Especially the past.

The Risk of Mixing Influences (And Why We’re Doing It Anyway)

Blending inspirations like this is not simple. Each of these titles excels in its own domain. Trying to combine them risks losing what makes each one special.

But that is also where the opportunity lies.

We are not trying to clone any of these experiences.

We are asking a different question:

What happens when gameplay, exploration, and politics all speak the same language?

What happens when combat is emotional, dungeons are interpretive, and politics is inseparable from history?
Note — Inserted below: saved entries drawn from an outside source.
DFT (r2SCAN) run on Ti2FeIrSb2 (R3m, #160) finished: rigidity modulus = 64 GPa, E-modulus = 165 GPa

DFT results

- rhombohedral La₃ScSe₆ in R3̄: r²SCAN+rVV10 total magnetic moment per atom 0.00 μB per atom
- Ru2MnAl in Fm-3m: r²SCAN maximum magnetic moment on an individual atom 2.97 Bohr magnetons, saturation magnetic polarisation J_s 0.00 T, absolute spin polarisation at the Fermi level 0.00 %, energy of the lowest non-ferromagnetic order relative to the ferromagnetic state -68 meV per magnetic atom
- orthorhombic Ta₂O₅ (ditantalum pentoxide) in Pmmn: r²SCAN enthalpy of formation -3.08 eV atom⁻¹ [measured: Ta2O5 (phase not stated): formation enthalpy = -2050 kJ/mol (298 K)]
- monoclinic AlNbO4 in C2/m, start: r²SCAN: G₀W₀@r²SCAN G0W0-corrected r2SCAN minimum direct band gap 6.15 eV, minimum direct gap minus fundamental gap from G0W0 on top of r2SCAN 0.21 eV
- YRhGa3Ge in I4mm: r²SCAN total magnetic moment per atom 0.00 μB per atom
- tetragonal Tl₂SeBr₆ in I4/m, (100) facet: r²SCAN surface energy γ 0.09 J/m2
- orthorhombic Sc₃CoRu₂ in Cmmm: r²SCAN width of the hyperbolic energy window 0.00 eV, CIELAB chroma C*_ab 4, L* 73, a* -1, yellowness (b*) 4, smallest principal plasma frequency ħω_p 2.15 eV
- tetragonal Fe₅GaGe₂ in I4/mmm: r²SCAN V/N 12.9 Å³/atom
- La9Co2Pb3 in P-3m1, (0001) surface, no spin: r²SCAN electron work function 2.81 eV
- monoclinic P₄Se₅ in P2₁: r²SCAN+rVV10 enthalpy of formation -0.03 eV atom⁻¹
- monoclinic MgCr₂Se₄ in C2/m, wavelength: 193: HSE06 index of refraction at λ = 193 nm (HSE06) 2.08, Δn at 193 nm (HSE06 bands) 0.542
- monoclinic SrIrO₄ in C2/c: r²SCAN shear modulus 30 GPa, E-modulus 78 GPa
- Sr3Ga in P63/m: r²SCAN enthalpy of formation -0.24 eV atom⁻¹
- orthorhombic Sr₂Zn₃ in Cmcm: r²SCAN phonon-limited resistivity at 300 K along the most conductive direction (r2SCAN, with any spin-orbit correction) 27.67 uOhm cm
- monoclinic CdZn₂Te₃ in Cc, (331̄) facet: r²SCAN surface energy γ 0.30 J/m2
- tetragonal In₂AlP₃ in I4̄m2: HSE06 calculated band-gap energy 2.16 eV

Calculated properties

We ran GGA-PBEsol on the (001) LaIrAl$_2$ surface in Cmcm (14.6 Å slab) and found that its surface formation energy is 1.48 J m-2.
When RhPdBi$_4$ in P4/mmm is calculated with PET-MAD-S 1.6 (machine-learned potential), the cell volume per atom is 26.1 Å³ per atom.
When Ni$_{Fe}$ in Fe$_2$TlS$_2$ in I4/mmm (1-in-10 replacement) is calculated with MS0 (remark: doubtful: it includes the strain energy of another functional's geometry), the substitution energy E$_{sub}$ is 0.04 eV.
When the (110) Ca$_2$MgPAs surface in Cmc2$_1$ (12.2 Å slab) is calculated with r²SCAN+rVV10, the E$_{vac}$ − E$_{CBM}$ is 2.09 eV.
We ran HSEsol on the (100) surface of AgCu2Al in Pmmn (6.4 Å film) and found that its vacuum work function is 4.78 eV.
We ran HISS on TiWB$_2$ in Pmc2$_1$ and found that its calculated VBM–CBM gap is 0.00 eV.
When a neutral S vacancy (next to 1 Nb and 2 Sn) in NbMoSn2S8 in Pmm2 (24-atom cell) is calculated with r²SCAN+rVV10, the near-Fermi-level density of states (DOS, window half-width ≈ 0.4 eV) is 0.242 states/eV per atom.
We ran GGA-PBEsol on Sc$_4$Rh$_8$Zn$_2$InGe in C2/m and found that its polycrystalline P-wave velocity is 5.529 km/s, its v$_t$ (polycrystal) is 2.916 km/s and its Debye temperature (elastic) is 394.6 K.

triclinic NbIrTi₆Sr₁₆O₃₂ (P-1) was studied in r²SCAN, where its valence-band DOS effective mass equals 8.46 m0, its splitting between the top two valence bands at the VBM equals 0.07 eV, its minimum splitting between the top two valence bands near the VBM equals 0.04 eV and its absolute VBM offset between spin channels equals 0.00 eV.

The answer might be messy.

But it will be interesting.

And in game development, “interesting” is often the best place to start.

Final Thoughts

The Odarian Accounts: Blood and Banner is not built on a single inspiration. It is built on a conversation between inspirations.

Between fluid action and emotional storytelling.

Between structured exploration and environmental meaning.

Between political realism and myth-making.

Each influence brings something essential to the table. And together, they form the foundation of a world where nothing is simple, everything is layered, and every choice echoes further than you expect.

We are still early in development. There is still a long road ahead, full of iteration, refinement, and probably at least a few existential crises about dungeon design.

But the direction is clear.

We are building something that sits at the intersection of these ideas.

Something familiar.

Something strange.

Something that remembers more than it tells you.

And something that, we hope, feels alive in a way that stays with you long after you put the controller down.